## WHAT YOU NEED TO DO
Show each line of the data below that has the string "highest" in it.

Saved entries
******

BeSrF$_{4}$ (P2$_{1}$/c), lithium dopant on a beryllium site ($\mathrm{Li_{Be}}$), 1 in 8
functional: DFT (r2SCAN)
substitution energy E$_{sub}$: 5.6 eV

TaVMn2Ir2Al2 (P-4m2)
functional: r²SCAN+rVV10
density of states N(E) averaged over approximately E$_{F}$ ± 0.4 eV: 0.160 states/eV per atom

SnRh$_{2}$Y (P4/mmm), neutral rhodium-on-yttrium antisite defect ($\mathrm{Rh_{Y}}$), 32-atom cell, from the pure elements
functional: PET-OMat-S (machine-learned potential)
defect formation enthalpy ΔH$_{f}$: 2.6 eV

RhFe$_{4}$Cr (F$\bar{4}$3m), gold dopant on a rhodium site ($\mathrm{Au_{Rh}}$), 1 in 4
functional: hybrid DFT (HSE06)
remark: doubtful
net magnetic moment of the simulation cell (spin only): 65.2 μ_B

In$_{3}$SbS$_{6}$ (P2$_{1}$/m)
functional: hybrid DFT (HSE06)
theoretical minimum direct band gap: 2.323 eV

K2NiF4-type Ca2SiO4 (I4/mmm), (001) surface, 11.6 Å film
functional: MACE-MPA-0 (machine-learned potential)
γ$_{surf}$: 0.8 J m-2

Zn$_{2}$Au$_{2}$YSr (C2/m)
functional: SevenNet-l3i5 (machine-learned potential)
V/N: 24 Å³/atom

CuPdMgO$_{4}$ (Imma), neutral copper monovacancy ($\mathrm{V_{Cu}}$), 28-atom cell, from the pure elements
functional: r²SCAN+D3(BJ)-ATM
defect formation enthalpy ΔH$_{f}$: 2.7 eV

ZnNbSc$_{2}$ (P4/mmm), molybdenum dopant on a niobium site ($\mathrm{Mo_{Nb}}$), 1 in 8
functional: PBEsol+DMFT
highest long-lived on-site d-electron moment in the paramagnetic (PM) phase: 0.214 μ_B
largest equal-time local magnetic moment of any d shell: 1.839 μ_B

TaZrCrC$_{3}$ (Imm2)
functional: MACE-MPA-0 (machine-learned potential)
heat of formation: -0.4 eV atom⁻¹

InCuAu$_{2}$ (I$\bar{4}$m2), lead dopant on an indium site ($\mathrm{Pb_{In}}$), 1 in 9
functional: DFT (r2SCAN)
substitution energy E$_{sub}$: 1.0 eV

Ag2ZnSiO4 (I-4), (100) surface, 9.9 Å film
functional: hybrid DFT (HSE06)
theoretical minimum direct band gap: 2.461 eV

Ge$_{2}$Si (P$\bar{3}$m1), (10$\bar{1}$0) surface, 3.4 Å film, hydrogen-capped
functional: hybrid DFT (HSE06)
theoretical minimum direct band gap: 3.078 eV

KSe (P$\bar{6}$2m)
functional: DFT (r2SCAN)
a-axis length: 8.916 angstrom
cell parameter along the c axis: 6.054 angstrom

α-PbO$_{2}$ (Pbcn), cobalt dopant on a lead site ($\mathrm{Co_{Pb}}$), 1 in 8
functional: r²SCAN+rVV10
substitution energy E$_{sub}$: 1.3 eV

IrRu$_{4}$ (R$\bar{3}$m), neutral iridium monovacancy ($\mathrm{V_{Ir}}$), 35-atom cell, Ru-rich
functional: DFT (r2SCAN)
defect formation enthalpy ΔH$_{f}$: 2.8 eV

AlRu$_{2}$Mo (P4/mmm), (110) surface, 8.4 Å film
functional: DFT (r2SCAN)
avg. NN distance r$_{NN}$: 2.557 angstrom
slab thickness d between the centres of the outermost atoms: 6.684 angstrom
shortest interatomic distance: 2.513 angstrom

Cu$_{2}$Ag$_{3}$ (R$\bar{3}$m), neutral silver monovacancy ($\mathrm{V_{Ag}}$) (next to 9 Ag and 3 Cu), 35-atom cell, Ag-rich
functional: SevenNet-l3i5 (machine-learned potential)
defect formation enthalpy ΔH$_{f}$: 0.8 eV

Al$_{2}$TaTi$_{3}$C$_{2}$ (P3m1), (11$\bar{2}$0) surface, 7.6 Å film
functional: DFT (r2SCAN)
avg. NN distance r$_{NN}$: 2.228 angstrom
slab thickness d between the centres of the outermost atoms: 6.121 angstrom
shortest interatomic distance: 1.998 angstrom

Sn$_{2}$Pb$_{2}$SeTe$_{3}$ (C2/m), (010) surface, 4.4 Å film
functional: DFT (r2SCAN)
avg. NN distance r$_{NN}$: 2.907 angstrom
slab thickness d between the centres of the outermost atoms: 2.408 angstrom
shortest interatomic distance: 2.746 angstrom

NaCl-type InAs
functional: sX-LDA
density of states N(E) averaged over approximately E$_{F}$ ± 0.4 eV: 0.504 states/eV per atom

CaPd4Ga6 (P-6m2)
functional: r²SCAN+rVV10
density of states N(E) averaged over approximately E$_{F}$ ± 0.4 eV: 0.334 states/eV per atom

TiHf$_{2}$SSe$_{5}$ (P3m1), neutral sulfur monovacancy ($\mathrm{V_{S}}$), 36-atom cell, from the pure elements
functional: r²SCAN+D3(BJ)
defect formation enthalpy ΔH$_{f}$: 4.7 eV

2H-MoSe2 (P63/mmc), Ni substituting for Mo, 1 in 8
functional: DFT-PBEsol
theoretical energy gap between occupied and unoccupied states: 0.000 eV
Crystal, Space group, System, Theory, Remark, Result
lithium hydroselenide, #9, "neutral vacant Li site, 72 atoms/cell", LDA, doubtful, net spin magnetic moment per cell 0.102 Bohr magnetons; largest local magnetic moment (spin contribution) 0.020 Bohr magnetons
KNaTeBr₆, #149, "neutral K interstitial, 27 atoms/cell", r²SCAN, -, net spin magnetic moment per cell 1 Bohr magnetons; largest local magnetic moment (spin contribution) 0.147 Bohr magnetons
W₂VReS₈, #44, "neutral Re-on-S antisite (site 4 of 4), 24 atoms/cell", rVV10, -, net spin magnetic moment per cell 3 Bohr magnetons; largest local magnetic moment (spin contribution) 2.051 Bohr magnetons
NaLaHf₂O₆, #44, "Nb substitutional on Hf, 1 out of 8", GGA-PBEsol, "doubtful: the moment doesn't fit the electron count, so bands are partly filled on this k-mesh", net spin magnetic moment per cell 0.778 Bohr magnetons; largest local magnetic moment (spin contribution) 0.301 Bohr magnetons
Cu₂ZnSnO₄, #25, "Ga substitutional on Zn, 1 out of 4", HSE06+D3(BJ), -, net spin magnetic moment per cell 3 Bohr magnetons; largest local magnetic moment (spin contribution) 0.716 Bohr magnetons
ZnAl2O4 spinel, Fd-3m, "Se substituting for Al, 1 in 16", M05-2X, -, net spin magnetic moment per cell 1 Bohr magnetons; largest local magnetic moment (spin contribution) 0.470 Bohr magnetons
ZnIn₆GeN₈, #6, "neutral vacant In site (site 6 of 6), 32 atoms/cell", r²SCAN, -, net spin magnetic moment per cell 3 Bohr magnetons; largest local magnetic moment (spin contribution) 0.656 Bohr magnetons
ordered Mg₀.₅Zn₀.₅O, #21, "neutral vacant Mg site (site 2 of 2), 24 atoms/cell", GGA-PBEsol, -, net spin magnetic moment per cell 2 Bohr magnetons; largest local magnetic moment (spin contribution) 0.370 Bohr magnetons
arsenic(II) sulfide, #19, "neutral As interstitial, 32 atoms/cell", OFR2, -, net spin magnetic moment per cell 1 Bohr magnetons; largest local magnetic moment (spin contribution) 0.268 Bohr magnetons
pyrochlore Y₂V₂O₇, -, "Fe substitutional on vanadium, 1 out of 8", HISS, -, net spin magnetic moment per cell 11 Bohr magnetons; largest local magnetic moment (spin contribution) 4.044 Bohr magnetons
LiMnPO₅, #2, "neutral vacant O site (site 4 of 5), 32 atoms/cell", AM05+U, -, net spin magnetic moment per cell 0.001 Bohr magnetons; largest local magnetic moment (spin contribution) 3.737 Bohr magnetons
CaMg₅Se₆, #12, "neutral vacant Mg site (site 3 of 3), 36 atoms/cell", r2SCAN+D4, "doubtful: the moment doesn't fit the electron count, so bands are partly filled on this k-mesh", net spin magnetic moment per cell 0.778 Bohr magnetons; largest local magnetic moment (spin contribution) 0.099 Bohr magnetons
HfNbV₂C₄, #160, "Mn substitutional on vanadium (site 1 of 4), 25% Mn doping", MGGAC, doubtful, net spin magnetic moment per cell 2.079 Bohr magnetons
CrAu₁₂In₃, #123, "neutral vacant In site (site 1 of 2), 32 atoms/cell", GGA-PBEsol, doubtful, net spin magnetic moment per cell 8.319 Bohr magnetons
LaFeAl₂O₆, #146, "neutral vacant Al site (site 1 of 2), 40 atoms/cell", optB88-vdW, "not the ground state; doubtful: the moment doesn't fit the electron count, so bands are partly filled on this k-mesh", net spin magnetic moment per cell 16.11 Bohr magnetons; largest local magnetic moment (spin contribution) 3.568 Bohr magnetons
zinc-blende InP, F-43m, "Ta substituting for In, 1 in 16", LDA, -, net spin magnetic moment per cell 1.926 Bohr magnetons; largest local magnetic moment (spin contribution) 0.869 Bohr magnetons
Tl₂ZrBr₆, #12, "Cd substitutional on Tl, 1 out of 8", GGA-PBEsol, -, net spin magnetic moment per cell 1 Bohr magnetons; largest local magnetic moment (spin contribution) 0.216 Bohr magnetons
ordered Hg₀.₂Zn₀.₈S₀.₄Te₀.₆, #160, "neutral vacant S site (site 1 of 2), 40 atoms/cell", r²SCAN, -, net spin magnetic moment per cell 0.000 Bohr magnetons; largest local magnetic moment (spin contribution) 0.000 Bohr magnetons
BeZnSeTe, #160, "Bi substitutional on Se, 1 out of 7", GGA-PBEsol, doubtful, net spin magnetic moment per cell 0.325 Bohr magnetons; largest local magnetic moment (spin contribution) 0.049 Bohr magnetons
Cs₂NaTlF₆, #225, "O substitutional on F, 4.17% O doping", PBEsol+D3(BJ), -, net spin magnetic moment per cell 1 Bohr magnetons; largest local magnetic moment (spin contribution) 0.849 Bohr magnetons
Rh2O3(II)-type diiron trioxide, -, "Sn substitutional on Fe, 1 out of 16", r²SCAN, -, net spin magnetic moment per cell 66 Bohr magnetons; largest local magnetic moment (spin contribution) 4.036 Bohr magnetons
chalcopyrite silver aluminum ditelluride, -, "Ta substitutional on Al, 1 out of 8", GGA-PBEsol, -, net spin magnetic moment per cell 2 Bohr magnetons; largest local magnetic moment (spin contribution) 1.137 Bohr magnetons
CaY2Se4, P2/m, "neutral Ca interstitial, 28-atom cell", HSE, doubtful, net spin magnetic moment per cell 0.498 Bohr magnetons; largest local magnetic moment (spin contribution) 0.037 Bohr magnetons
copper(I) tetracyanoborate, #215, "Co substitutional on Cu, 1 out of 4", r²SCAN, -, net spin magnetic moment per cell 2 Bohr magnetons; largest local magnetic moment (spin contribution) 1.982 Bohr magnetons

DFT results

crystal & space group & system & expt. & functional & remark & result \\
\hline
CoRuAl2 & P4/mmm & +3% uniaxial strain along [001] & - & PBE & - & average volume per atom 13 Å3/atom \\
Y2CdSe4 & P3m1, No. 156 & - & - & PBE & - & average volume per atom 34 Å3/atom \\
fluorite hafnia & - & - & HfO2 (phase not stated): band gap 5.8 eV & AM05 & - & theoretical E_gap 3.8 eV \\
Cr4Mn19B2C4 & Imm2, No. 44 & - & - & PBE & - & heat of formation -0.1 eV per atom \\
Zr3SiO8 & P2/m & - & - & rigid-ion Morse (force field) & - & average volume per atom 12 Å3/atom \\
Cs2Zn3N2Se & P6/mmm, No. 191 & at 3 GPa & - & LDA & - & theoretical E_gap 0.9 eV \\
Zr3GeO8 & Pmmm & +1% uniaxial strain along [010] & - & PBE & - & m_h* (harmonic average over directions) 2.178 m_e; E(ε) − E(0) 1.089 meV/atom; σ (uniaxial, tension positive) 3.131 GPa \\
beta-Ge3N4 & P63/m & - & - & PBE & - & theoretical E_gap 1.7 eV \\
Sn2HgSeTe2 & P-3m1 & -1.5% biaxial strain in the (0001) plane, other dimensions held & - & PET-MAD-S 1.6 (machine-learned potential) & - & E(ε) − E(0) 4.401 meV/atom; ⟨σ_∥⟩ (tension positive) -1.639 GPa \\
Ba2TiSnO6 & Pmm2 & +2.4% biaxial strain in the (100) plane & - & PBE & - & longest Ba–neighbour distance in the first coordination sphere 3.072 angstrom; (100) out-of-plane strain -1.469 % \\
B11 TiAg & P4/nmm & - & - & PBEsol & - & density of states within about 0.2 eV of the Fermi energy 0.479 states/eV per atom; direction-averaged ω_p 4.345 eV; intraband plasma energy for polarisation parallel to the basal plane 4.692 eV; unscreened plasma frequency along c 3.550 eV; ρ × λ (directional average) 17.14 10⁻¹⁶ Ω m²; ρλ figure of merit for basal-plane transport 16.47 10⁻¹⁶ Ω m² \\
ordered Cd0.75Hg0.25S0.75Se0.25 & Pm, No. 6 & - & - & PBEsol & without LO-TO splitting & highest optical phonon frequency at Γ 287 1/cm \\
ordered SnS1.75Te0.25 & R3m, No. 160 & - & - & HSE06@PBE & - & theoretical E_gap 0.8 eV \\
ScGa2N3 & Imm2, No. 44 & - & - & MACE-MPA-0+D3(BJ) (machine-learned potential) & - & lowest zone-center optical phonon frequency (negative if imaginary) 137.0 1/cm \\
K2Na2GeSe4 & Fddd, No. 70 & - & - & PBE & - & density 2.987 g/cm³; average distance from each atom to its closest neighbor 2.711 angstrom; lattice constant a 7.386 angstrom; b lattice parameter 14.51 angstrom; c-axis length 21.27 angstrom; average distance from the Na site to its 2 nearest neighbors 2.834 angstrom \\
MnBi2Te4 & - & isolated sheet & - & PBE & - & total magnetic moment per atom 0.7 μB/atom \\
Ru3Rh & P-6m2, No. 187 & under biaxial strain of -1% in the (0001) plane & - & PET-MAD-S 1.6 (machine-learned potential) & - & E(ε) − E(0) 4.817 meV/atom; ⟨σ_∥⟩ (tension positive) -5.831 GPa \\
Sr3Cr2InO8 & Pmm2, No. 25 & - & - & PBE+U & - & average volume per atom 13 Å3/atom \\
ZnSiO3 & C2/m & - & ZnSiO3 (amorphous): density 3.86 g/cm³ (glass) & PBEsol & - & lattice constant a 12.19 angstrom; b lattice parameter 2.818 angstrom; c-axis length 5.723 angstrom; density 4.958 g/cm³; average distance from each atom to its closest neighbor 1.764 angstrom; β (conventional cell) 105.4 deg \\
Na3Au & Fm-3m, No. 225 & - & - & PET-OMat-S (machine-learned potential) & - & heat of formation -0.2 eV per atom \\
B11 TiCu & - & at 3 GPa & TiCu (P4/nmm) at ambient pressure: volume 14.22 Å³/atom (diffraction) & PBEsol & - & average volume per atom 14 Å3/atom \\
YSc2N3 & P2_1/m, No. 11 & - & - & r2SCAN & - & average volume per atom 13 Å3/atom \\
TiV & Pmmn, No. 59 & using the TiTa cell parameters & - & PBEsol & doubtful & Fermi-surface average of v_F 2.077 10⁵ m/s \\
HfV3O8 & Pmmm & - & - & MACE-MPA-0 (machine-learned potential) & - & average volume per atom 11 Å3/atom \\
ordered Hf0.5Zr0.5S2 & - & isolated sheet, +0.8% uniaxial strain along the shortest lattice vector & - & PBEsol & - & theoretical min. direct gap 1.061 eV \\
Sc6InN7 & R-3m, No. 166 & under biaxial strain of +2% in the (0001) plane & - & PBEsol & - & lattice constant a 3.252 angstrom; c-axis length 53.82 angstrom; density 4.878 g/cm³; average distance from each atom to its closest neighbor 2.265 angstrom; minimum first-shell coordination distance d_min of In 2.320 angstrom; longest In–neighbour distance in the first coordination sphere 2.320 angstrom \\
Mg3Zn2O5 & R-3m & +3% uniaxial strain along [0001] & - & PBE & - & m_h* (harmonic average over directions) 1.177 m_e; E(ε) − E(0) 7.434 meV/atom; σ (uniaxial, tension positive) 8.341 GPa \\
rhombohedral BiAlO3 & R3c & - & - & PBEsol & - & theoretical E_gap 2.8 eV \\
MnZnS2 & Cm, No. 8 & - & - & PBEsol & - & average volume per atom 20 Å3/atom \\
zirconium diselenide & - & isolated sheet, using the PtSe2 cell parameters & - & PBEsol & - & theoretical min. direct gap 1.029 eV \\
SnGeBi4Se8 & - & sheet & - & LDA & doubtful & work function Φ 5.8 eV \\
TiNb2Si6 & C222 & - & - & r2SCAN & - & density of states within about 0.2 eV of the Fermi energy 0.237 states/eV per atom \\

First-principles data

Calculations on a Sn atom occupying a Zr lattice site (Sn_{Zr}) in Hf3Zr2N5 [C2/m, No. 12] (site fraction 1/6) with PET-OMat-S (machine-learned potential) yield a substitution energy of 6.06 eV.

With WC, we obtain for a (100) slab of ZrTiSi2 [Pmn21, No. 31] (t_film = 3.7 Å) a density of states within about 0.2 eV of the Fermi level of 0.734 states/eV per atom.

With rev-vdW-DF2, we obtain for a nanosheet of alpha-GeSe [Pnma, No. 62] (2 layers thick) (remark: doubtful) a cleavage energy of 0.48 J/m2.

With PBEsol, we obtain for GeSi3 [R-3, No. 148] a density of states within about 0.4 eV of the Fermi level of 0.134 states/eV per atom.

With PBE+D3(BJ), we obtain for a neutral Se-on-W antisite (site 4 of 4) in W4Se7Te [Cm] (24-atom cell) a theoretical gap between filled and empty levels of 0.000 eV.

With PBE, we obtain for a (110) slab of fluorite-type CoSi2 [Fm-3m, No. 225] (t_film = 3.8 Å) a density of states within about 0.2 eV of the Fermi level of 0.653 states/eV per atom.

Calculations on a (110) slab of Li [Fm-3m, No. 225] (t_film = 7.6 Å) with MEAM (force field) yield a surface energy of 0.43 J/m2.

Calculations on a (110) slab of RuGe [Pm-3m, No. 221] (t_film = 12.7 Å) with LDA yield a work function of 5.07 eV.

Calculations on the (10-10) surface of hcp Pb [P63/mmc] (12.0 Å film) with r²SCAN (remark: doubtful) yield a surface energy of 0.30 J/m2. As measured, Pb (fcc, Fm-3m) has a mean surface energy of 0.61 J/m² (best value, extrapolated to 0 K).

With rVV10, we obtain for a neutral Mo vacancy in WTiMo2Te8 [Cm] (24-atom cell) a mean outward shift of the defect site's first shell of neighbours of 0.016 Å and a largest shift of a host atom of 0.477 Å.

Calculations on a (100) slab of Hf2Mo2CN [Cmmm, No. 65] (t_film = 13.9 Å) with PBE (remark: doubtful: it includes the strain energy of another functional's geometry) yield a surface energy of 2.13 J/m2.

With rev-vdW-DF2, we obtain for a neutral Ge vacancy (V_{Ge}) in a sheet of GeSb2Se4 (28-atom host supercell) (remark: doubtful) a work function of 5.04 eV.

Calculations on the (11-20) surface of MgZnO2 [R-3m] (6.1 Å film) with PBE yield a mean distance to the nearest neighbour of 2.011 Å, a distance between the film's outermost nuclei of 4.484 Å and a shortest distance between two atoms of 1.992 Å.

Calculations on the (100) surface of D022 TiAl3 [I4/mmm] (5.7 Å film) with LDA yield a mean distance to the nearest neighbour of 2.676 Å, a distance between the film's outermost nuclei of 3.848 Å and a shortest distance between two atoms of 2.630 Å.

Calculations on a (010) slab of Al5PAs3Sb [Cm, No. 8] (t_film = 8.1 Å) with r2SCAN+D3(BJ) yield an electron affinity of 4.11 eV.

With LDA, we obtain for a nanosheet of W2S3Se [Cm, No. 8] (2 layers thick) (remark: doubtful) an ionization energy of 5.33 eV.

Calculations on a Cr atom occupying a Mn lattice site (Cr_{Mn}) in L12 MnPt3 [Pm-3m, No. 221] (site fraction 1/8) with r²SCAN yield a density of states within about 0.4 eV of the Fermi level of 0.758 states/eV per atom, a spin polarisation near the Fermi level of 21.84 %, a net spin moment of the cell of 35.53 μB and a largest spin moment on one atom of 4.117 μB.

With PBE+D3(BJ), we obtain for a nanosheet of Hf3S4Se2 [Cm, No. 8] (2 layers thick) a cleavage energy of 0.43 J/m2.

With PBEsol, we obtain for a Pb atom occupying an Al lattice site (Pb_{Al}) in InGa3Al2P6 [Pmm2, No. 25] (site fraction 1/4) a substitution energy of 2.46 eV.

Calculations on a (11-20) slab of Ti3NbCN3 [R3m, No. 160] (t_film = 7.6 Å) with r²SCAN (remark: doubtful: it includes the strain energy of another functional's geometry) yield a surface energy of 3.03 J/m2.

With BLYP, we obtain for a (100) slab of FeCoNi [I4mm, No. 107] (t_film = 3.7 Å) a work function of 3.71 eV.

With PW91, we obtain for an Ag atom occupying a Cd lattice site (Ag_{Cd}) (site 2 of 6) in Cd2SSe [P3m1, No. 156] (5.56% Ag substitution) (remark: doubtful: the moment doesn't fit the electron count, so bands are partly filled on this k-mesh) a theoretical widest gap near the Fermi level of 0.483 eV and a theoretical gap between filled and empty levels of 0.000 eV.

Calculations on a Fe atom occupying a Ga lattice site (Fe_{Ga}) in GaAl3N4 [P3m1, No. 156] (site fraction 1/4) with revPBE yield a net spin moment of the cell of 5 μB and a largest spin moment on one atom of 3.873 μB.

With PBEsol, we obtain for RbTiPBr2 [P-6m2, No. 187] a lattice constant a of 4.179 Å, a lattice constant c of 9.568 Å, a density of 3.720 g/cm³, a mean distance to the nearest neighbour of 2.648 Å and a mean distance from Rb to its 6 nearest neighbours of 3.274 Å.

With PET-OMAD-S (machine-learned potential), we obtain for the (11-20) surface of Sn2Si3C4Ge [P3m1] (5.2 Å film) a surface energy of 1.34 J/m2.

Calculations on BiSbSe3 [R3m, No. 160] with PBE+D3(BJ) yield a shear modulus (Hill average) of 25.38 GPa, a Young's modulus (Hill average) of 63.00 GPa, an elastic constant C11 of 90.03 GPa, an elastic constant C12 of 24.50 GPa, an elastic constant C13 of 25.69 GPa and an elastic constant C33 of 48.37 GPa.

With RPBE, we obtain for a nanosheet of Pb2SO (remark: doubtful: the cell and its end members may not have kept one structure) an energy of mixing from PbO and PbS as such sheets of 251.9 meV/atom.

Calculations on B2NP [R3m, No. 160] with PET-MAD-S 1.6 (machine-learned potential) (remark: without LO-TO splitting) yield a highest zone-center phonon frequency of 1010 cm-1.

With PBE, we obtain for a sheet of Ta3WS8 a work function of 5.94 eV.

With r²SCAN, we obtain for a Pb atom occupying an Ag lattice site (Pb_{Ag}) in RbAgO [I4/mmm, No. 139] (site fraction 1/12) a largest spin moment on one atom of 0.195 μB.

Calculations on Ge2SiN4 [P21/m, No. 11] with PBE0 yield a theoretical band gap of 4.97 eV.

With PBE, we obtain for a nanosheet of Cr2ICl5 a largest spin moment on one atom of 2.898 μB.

******

## FINISHED EXERCISE
highest long-lived on-site d-electron moment in the paramagnetic (PM) phase: 0.214 μ_B
ordered Cd0.75Hg0.25S0.75Se0.25 & Pm, No. 6 & - & - & PBEsol & without LO-TO splitting & highest optical phonon frequency at Γ 287 1/cm \\
Calculations on B2NP [R3m, No. 160] with PET-MAD-S 1.6 (machine-learned potential) (remark: without LO-TO splitting) yield a highest zone-center phonon frequency of 1010 cm-1.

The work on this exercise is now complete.